Questions |
A – List every person named in the text on press coverage of the Iraq war.
B – According to the text on press coverage of the Iraq war, about how many journalists did the Pentagon decide to embed with troops?

*** Source document

Massing said nuclear experts or weapons inspectors would have refuted the evidence had the Times consulted them. Experts later verified the tubes were not used for nuclear weapons, but The New York Times and other papers buried that news in their inside pages, he said.
Massing noted that a phrase from the article - "The first sign of a smoking gun may be a mushroom cloud" - made it into a speech given by President Bush in the fall of 2002, days before Congress gave him war powers, as well as speeches by national security adviser Condoleezza Rice and Secretary of State Colin Powell to justify the war.
A call to the Times for comment was not immediately returned on Friday.
John Burns, the Times' bureau chief in Baghdad, speaking by satellite phone from Iraq, said American reporters are doing a good job of covering the war's aftermath.
In fact, reporters accused of being insufficiently critical are going too far in the other direction when they suggest Iraq is already descending into chaos and civil war, Burns said. He called it "a growing deception among the press and others that there is an air of error and disillusion" in Iraq.
The only government representative at the conference that ran Tuesday through Thursday was Lt. Col. Rick Long, a Marine Corps spokesman. He deflected accusations that the Pentagon decision to embed about 700 journalists with troops fighting in the Iraq war allowed the government to influence their coverage.

******
*** Collected material

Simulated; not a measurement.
{"formula": "Ba2NbO3N", "space_group": "Cmcm", "property": "effective masses", "method": {"name": "r²SCAN without spin–orbit coupling or phonons, as the bare bands' conductivity masses, averaged over each edge's carriers at 300 K", "program": "The DFT code and BoltzTraP2 26.3.1", "known_error": "In our tests against HSE06 with spin–orbit coupling, r²SCAN's mean masses were 8% off for the electrons of 12 semiconductors and 13% off for the holes of nine, which were mostly too light."}, "notes": ["A carrier's mass is the harmonic mean over directions.", "The distance to the next band is the least at one k-point, among the states within 0.1 eV of the edge.", "Values are capped at 50 mₑ. A heavier mass is only rough, and the interpolation's noise can make it far too light."], "structure": {"cell": {"a": 13.376, "b": 5.87, "c": 5.829}, "sites": [["Ba", "8g", 0.1449, 0.2356, 0.25], ["Nb", "4c", 0, 0.7291, 0.25], ["O", "4a", 0, 0, 0], ["O", "8g", 0.151, 0.7602, 0.25], ["N", "4b", 0, 0.5, 0]], "relaxed_in": "r²SCAN", "starting_structure": "a calculated one from the Open Quantum Materials Database"}, "values": {"electron_mass_mₑ": 0.32, "electron_masses_by_direction_mₑ": {"along c": 0.17, "along b": 0.3, "along a": "over 50"}, "electron_density_of_states_mass_mₑ": 1.1, "effective_density_of_conduction_states_at_300_K_per_cm3": 3.1e+19, "conduction_bottom_at": "Γ", "distance_to_the_next_conduction_band_eV": 1.05, "hole_mass_mₑ": 0.54, "hole_masses_by_direction_mₑ": {"along c": 0.25, "along b": 0.68, "along a": "over 50"}, "hole_density_of_states_mass_mₑ": 1.7, "effective_density_of_valence_states_at_300_K_per_cm3": 5.6e+19, "valence_top_at": "Γ", "distance_to_the_next_valence_band_eV": 0.76}, "ground_state": {"method": "r²SCAN", "program": "dft", "energy_above_hull_meV_per_atom": 0, "magnetic_order": "none"}, "notes_on_the_results": {"notes": ["Electrons, whose edge lies at Γ: 0.17 mₑ along c, 0.30 along b and 870 along a, with a harmonic mean of 0.32. Their density-of-states mass, with all bands and valleys, is 1.14 mₑ. At the edge's own wavevector, the next band lies 1.17 eV higher. Among the states within 0.1 eV of the edge, that vertical distance falls to about 1.05 eV.", "Holes, whose edge lies at Γ: 0.25 mₑ along c, 0.68 along b and 2200 along a, with a harmonic mean of 0.54. Their density-of-states mass, with all bands and valleys, is 1.71 mₑ. At the edge's own wavevector, the next band lies 0.82 eV lower. Among the states within 0.1 eV of the edge, that vertical distance falls to about 0.76 eV.", "The remaining notes are on the crystal's structure and ground state.", "At its size, the gap in r²SCAN is typically 20 to 40% too narrow, by our tests, and can be under half the real one."]}, "run_times": {"this_property": ["r²SCAN single point with band energies, 6 runs (14 atoms, 120 k-points): from 9 s (bands at 50 k-points) to 15 s (bands at 320 k-points) on 16 vCPUs (AMD EPYC), summing to 71 s.", "BoltzTraP2, band interpolation and Boltzmann transport (14 atoms, 2 bands, 569 irreducible k-points): 16 s on 4 vCPUs (AMD EPYC).", "Together these used 20 vCPU-minutes."]}}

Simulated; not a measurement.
{"material": "amorphous SiO₂/largely crystalline HfO₂ with an oxide layer of 50% Be and 50% Ho, at 10.9×10¹⁴ cations/cm²", "family": "thinner and thicker dipole layers between amorphous silica and largely crystalline hafnia", "design": {"dopant": "Ho", "codopant": "Be", "share": 50, "cations": 12}, "added_cations_1e14_per_cm2": {"Be": 5.44, "Ho": 5.44}, "method": "Learned potentials made this structure. NEP89 quenched the two films, and PET-MAD relaxed them, and then, with every mass set to 25 u, melted the middle of the stack at 5000 K, held it at 3200 K for 4.5 ps, cooled it to 1400 K in 9 ps and then to 100 K, and relaxed it. r²SCAN in our DFT code at 500 eV (PAW, Γ point, dipole correction) then relaxed it for up to 12 steps, towards 0.12 eV/Å. Atoms tagged 0 stayed where the potentials put them, and those tagged 2 moved as one body. The undoped stacks' and crystalline oxides' values were calculated beforehand in our DFT code, with the same PAW files. A threshold shift is the vacuum step of a blank, which is the same stack with a layer of HfO₂, less this stack's. The learned potential is poor for open 4f shells, so it melted Y in place of Ho, and only the DFT relaxation tells the two apart. There Ho is trivalent, with its 4f electrons held in the core, so their levels are left out of the gap. The blank's layer has as many cations as this one. What HSE06 adds to the blank is taken from a blank with eight. No cell was tested for whether bonds still join the silica to the hafnia.", "check_against_measurements": "At this dose the method failed its check. With La, Al and Y, mean shifts from the blank were 0.37 V off, where predicting no shift gives 0.29, though the three came out in the measured order. From the stack with no layer, which wasn't the check's zero, they were 0.20 V off. The measured values were interpolated or scaled from other doses, and the other elements and quantities are unchecked at this one. No measured shift was compared for Be. No measured shift was compared for Ho.", "limits": "There is no silicon channel, gate metal or fixed charge, and the layer was put at the interface by hand. The potentials have no explicit long-range electrostatics. PET-MAD's energies favour large dipoles more than r²SCAN's do, so it probably exaggerates differences between layers. The slab's free faces can set its gap. The melt's height is fixed by an assumed volume for each oxide, which the added thickness mostly repeats.", "note": "This is one small glass. Its step scatters from glass to glass by 0.6 to 1.2 V, depending on the layer, so only the mean of many is a prediction. A state's shares are as our DFT code divides it among the atoms, and another division would give other shares.", "caution": "Some of these results are doubtful; see the notes after them.", "zero_of_the_shifts": "The blank only adds HfO₂ to HfO₂, which should shift nothing, yet its vacuum step lies 0.41 ± 0.05 V from that of the stack with no layer, for an unknown cause. So the zero of these shifts is unsure by about that much, and those from the blank were mostly more negative than the measured ones. This layer's mean shift is negative from the blank and positive from the stack with no layer, so the calculation doesn't show which way it moves a threshold.", "threshold_shift_of_all_cells_V": {"mean": -0.375, "standard_error": 0.075, "cells": 128, "mean_from_the_stack_with_no_layer": 0.035}, "r2SCAN": {"vacuum_step_hafnia_less_silica_eV": -0.17, "slab_gap_eV": 3.858, "highest_filled_state_shares": {"Si": 0.0, "O": 0.95, "Hf": 0.05, "Be": 0.0, "Ho": 0.0}, "lowest_empty_state_shares": {"Si": 0.12, "O": 0.58, "Hf": 0.04, "Be": 0.01, "Ho": 0.24}, "threshold_shift_V": -1.454, "largest_force_left_eV_per_angstrom": 0.118, "dopants": {"Be": {"effective_coordination_number": 3.21, "oxygen_bond_angstrom": 1.579, "share_of_its_oxygens_on_Si": 0.75, "share_of_its_oxygens_on_Hf": 0.25}, "Ho": {"effective_coordination_number": 5.0, "oxygen_bond_angstrom": 2.245, "share_of_its_oxygens_on_Si": 0.6, "share_of_its_oxygens_on_Hf": 0.4}}, "Si_O_Si_bridges": 36, "oxygens_on_one_Si": 24, "O_O_bonds": 0}, "structure_from_the_learned_potentials": {"cell_angstrom": [10.5, 10.5, 29.0], "elements": "Si Si O O O O Si Si O Si Si Si O O Si O O O O O Si Si Si O Si Si O O Si Si O Si O O O O O Si Si O O O O O O O O O O O Si O Si O O O Si O O O Si O O O O O O O O Si Si O O O O O Hf Hf Hf O O O Hf O O O O O Hf O Hf O Hf O O O O Hf O O Hf O Hf Hf Hf O O Hf Hf O Hf O O O O O Hf O O O O O Hf Hf Hf O Hf O Hf O O O O O O Hf O O O O O Hf O Hf Be O Ho O Be O O O O Ho O O O Be O O O O Be Be Ho Ho Ho Ho O Be O", "tags": "111011101000100000101010100111110001000011100110010010100101111001100101112111111212122221212121122212221112112222121112212121122211112222221121111111111111111111111111111", "positions_angstrom": [[3.134, 7.103, 15.475], [8.211, 0.993, 9.0], [1.875, 5.777, 9.389], [2.651, 1.291, 7.008], [3.88, 9.465, 13.452], [0.161, 8.843, 11.358], [4.61, 9.731, 14.893], [8.625, 1.405, 5.899], [8.054, 7.518, 12.302], [2.862, 2.906, 6.939], [1.826, 6.92, 8.292], [10.411, 3.842, 5.849], [9.507, 1.603, 14.371], [6.499, 3.457, 7.172], [7.624, 4.631, 7.216], [4.256, 3.054, 6.017], [7.015, 5.874, 6.392], [8.949, 10.359, 5.476], [5.982, 9.128, 11.843], [7.37, 8.236, 5.351], [0.145, 10.366, 10.747], [3.783, 0.12, 7.046], [2.651, 4.35, 9.749], [3.461, 9.398, 6.015], [6.732, 7.793, 11.38], [7.291, 8.768, 8.557], [8.755, 1.414, 7.542], [5.655, 6.62, 11.266], [0.306, 1.77, 13.394], [7.927, 3.955, 10.107], [0.299, 0.667, 12.182], [8.769, 2.61, 17.702], [2.096, 7.242, 5.146], [6.136, 8.044, 7.667], [7.091, 1.838, 5.413], [4.068, 4.74, 10.417], [9.135, 4.276, 6.762], [0.604, 6.722, 5.633], [6.324, 7.329, 6.203], [3.176, 3.6, 8.397], [0.431, 3.252, 12.852], [3.243, 9.197, 11.051], [7.817, 2.362, 9.75], [7.843, 4.937, 8.78], [9.776, 2.42, 5.267], [7.562, 7.944, 9.924], [1.636, 8.341, 9.032], [1.421, 3.504, 6.432], [3.222, 7.095, 7.468], [1.56, 3.562, 10.571], [3.409, 7.758, 5.99], [8.639, 8.682, 7.598], [8.869, 5.532, 15.767], [4.869, 7.239, 5.482], [4.321, 5.988, 15.322], [10.0, 7.893, 5.368], [8.78, 8.806, 5.949], [1.472, 0.188, 9.874], [7.026, 10.352, 8.805], [6.651, 4.252, 11.035], [5.274, 5.026, 11.444], [9.821, 5.876, 17.07], [4.833, 4.667, 12.899], [5.224, 0.85, 6.821], [3.758, 9.966, 8.507], [4.118, 8.407, 15.818], [3.882, 0.542, 15.52], [0.204, 5.249, 5.012], [0.657, 6.54, 7.25], [2.612, 9.544, 9.603], [5.748, 2.313, 6.3], [9.325, 0.254, 9.934], [6.165, 10.191, 14.936], [6.288, 2.56, 20.296], [7.936, 2.456, 23.982], [8.935, 9.443, 19.864], [7.508, 9.515, 18.451], [4.98, 4.184, 19.763], [2.118, 9.448, 18.437], [2.298, 4.261, 18.363], [3.709, 2.555, 20.253], [2.686, 5.961, 23.976], [10.058, 7.664, 19.969], [10.378, 2.459, 23.925], [2.002, 7.338, 14.329], [7.938, 5.955, 23.977], [2.68, 9.46, 23.98], [10.332, 7.712, 21.968], [9.083, 7.708, 23.555], [0.759, 7.78, 18.326], [6.496, 9.456, 22.455], [4.686, 2.899, 17.986], [9.084, 0.705, 23.557], [8.687, 6.591, 19.264], [7.609, 4.203, 22.166], [10.106, 2.56, 16.752], [3.447, 0.399, 18.839], [3.83, 0.707, 23.555], [5.082, 0.706, 21.97], [7.611, 0.704, 22.169], [2.367, 2.249, 18.761], [5.083, 7.705, 21.968], [3.83, 7.709, 23.552], [3.832, 4.208, 23.557], [10.228, 0.666, 19.912], [4.708, 5.513, 17.898], [0.91, 0.652, 18.243], [1.246, 5.961, 22.449], [5.924, 6.642, 16.512], [6.26, 5.826, 20.296], [6.496, 5.955, 22.454], [7.61, 7.707, 22.167], [5.082, 4.206, 21.972], [10.334, 0.707, 21.969], [2.213, 6.471, 16.674], [10.379, 5.96, 23.922], [3.528, 4.193, 16.597], [2.639, 4.294, 14.693], [0.941, 2.253, 20.234], [2.36, 7.711, 22.161], [2.361, 0.71, 22.164], [1.527, 1.105, 14.346], [6.495, 2.453, 22.455], [5.18, 7.427, 19.86], [1.244, 9.46, 22.45], [9.031, 9.12, 16.926], [5.143, 0.987, 19.835], [10.374, 9.46, 23.924], [1.247, 2.459, 22.452], [2.685, 2.46, 23.981], [8.754, 1.22, 18.593], [1.531, 9.326, 16.49], [6.324, 7.901, 18.087], [6.216, 0.463, 18.113], [5.121, 9.456, 23.923], [9.083, 4.204, 23.552], [5.127, 2.456, 23.929], [5.129, 5.96, 23.928], [7.932, 9.456, 23.988], [2.361, 4.209, 22.166], [0.97, 6.165, 20.306], [2.328, 6.194, 18.883], [10.333, 4.205, 21.967], [0.073, 7.853, 16.323], [9.105, 2.783, 15.405], [8.613, 3.923, 18.557], [8.011, 8.813, 14.174], [4.884, 3.427, 15.309], [4.458, 9.261, 12.008], [10.286, 9.219, 14.59], [7.394, 5.368, 16.356], [6.098, 9.439, 20.221], [2.451, 2.346, 16.633], [0.812, 5.125, 14.031], [3.743, 5.86, 20.243], [0.58, 5.729, 12.036], [6.689, 7.587, 15.031], [2.682, 1.479, 15.408], [9.447, 6.791, 14.854], [3.457, 8.012, 18.879], [9.337, 4.258, 14.904], [9.321, 4.435, 10.78], [8.981, 5.381, 18.41], [4.194, 4.33, 14.181], [0.019, 0.473, 16.16], [9.703, 6.777, 10.941], [5.716, 1.734, 16.305], [1.541, 9.239, 13.224], [1.046, 9.52, 20.261], [0.388, 4.122, 11.415], [7.784, 2.42, 16.374]]}, "structure_after_r2SCAN": {"cell_angstrom": [10.5, 10.5, 29.0], "elements": "Si Si O O O O Si Si O Si Si Si O O Si O O O O O Si Si Si O Si Si O O Si Si O Si O O O O O Si Si O O O O O O O O O O O Si O Si O O O Si O O O Si O O O O O O O O Si Si O O O O O Hf Hf Hf O O O Hf O O O O O Hf O Hf O Hf O O O O Hf O O Hf O Hf Hf Hf O O Hf Hf O Hf O O O O O Hf O O O O O Hf Hf Hf O Hf O Hf O O O O O O Hf O O O O O Hf O Hf Be O Ho O Be O O O O Ho O O O Be O O O O Be Be Ho Ho Ho Ho O Be O", "tags": "111011101000100000101010100111110001000011100110010010100101111001100101112111111212122221212121122212221112112222121112212121122211112222221121111111111111111111111111111", "positions_angstrom": [[3.055, 7.09, 15.461], [8.236, 0.973, 9.006], [1.872, 5.773, 9.381], [2.651, 1.291, 7.008], [3.82, 9.441, 13.463], [0.188, 8.823, 11.397], [4.551, 9.707, 14.902], [8.625, 1.405, 5.899], [8.081, 7.49, 12.306], [2.862, 2.906, 6.939], [1.826, 6.92, 8.292], [10.411, 3.842, 5.849], [9.451, 1.594, 14.379], [6.499, 3.457, 7.172], [7.624, 4.631, 7.216], [4.256, 3.054, 6.017], [7.015, 5.874, 6.392], [8.949, 10.359, 5.476], [5.992, 9.058, 11.954], [7.37, 8.236, 5.351], [0.16, 10.34, 10.767], [3.783, 0.12, 7.046], [2.63, 4.343, 9.752], [3.461, 9.398, 6.015], [6.746, 7.761, 11.398], [7.291, 8.768, 8.557], [8.755, 1.414, 7.542], [5.702, 6.564, 11.258], [0.25, 1.751, 13.413], [7.926, 3.95, 10.109], [0.233, 0.659, 12.192], [8.697, 2.595, 17.695], [2.096, 7.242, 5.146], [6.136, 8.044, 7.667], [7.091, 1.838, 5.413], [4.034, 4.742, 10.433], [9.135, 4.276, 6.762], [0.604, 6.722, 5.633], [6.324, 7.329, 6.203], [3.176, 3.6, 8.397], [0.412, 3.234, 12.871], [3.325, 9.114, 11.013], [7.889, 2.348, 9.764], [7.843, 4.937, 8.78], [9.776, 2.42, 5.267], [7.548, 7.961, 9.934], [1.635, 8.343, 9.025], [1.421, 3.504, 6.432], [3.222, 7.095, 7.468], [1.516, 3.56, 10.551], [3.409, 7.758, 5.99], [8.639, 8.682, 7.598], [8.803, 5.514, 15.763], [4.869, 7.239, 5.482], [4.235, 5.974, 15.316], [10.0, 7.893, 5.368], [8.78, 8.806, 5.949], [1.516, 0.167, 9.943], [7.026, 10.352, 8.805], [6.606, 4.17, 10.996], [5.266, 4.99, 11.44], [9.78, 5.847, 17.051], [4.824, 4.635, 12.896], [5.224, 0.85, 6.821], [3.758, 9.966, 8.507], [4.038, 8.39, 15.821], [3.835, 0.524, 15.524], [0.204, 5.249, 5.012], [0.657, 6.54, 7.25], [2.641, 9.516, 9.622], [5.748, 2.313, 6.3], [9.359, 0.194, 9.898], [6.117, 10.124, 14.967], [6.209, 2.53, 20.275], [7.857, 2.43, 23.968], [8.857, 9.419, 19.844], [7.412, 9.495, 18.447], [4.916, 4.161, 19.751], [2.039, 9.436, 18.419], [2.236, 4.24, 18.332], [3.63, 2.542, 20.216], [2.607, 5.935, 23.962], [9.97, 7.644, 19.954], [10.298, 2.433, 23.911], [1.917, 7.328, 14.317], [7.859, 5.929, 23.963], [2.6, 9.434, 23.966], [10.252, 7.686, 21.954], [9.003, 7.682, 23.541], [0.66, 7.784, 18.306], [6.416, 9.43, 22.441], [4.65, 2.878, 17.955], [9.004, 0.679, 23.543], [8.601, 6.59, 19.219], [7.529, 4.177, 22.151], [10.037, 2.545, 16.748], [3.36, 0.389, 18.818], [3.75, 0.681, 23.541], [5.002, 0.68, 21.956], [7.532, 0.678, 22.155], [2.261, 2.233, 18.751], [5.003, 7.679, 21.954], [3.75, 7.683, 23.538], [3.753, 4.182, 23.543], [10.143, 0.631, 19.899], [4.644, 5.483, 17.867], [0.811, 0.622, 18.219], [1.167, 5.935, 22.435], [5.854, 6.615, 16.5], [6.179, 5.812, 20.273], [6.417, 5.929, 22.44], [7.53, 7.681, 22.153], [5.002, 4.18, 21.958], [10.254, 0.681, 21.955], [2.112, 6.486, 16.655], [10.299, 5.934, 23.908], [3.486, 4.145, 16.582], [2.584, 4.273, 14.661], [0.856, 2.22, 20.221], [2.28, 7.685, 22.147], [2.282, 0.684, 22.15], [1.455, 1.046, 14.356], [6.416, 2.427, 22.441], [5.091, 7.404, 19.841], [1.164, 9.434, 22.436], [8.938, 9.116, 16.897], [5.056, 0.969, 19.818], [10.294, 9.434, 23.91], [1.167, 2.433, 22.438], [2.605, 2.434, 23.967], [8.681, 1.195, 18.568], [1.438, 9.329, 16.458], [6.224, 7.892, 18.057], [6.135, 0.449, 18.101], [5.041, 9.43, 23.908], [9.004, 4.178, 23.538], [5.047, 2.43, 23.915], [5.049, 5.934, 23.914], [7.852, 9.43, 23.974], [2.281, 4.183, 22.151], [0.886, 6.148, 20.285], [2.233, 6.167, 18.866], [10.253, 4.179, 21.953], [-0.001, 7.833, 16.31], [9.044, 2.772, 15.403], [8.543, 3.908, 18.552], [7.912, 8.776, 14.194], [4.831, 3.393, 15.287], [4.452, 9.206, 12.051], [10.189, 9.207, 14.575], [7.348, 5.359, 16.403], [6.024, 9.413, 20.204], [2.386, 2.318, 16.622], [0.754, 5.102, 14.062], [3.661, 5.827, 20.207], [0.574, 5.705, 12.072], [6.598, 7.485, 14.964], [2.605, 1.426, 15.418], [9.352, 6.786, 14.856], [3.362, 7.986, 18.87], [9.272, 4.247, 14.892], [9.298, 4.461, 10.806], [8.89, 5.37, 18.376], [4.139, 4.287, 14.16], [-0.132, 0.426, 16.176], [9.724, 6.783, 11.001], [5.658, 1.71, 16.311], [1.466, 9.273, 13.316], [0.973, 9.498, 20.245], [0.365, 4.117, 11.441], [7.714, 2.406, 16.363]]}, "notes_on_the_results": {"known_limit": "Where our DFT code holds a lanthanide's 4f shell in the core, it uses pslibrary's PAW files with an added f projector. That projector was set by agreement with VASP, so a repeat in VASP isn't wholly independent. "}, "run_times": ["melt and quench of 2 cells with the learned potential PET-MAD, 64 runs (171 atoms): 2,297 to 5,352 s each on 4 vCPUs (AMD EPYC, Intel Xeon).", "r²SCAN relaxation in our DFT code, 128 runs (171 atoms): 134 to 730 s each on 16 vCPUs (AMD EPYC, Intel Xeon).", "HSE06 single point in our DFT code, 4 runs (171 atoms): 404 to 484 s each on 16 vCPUs (AMD EPYC)."]}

******

Results |
A – Massing, President Bush, Condoleezza Rice, Colin Powell, John Burns and Rick Long.

B – About 700.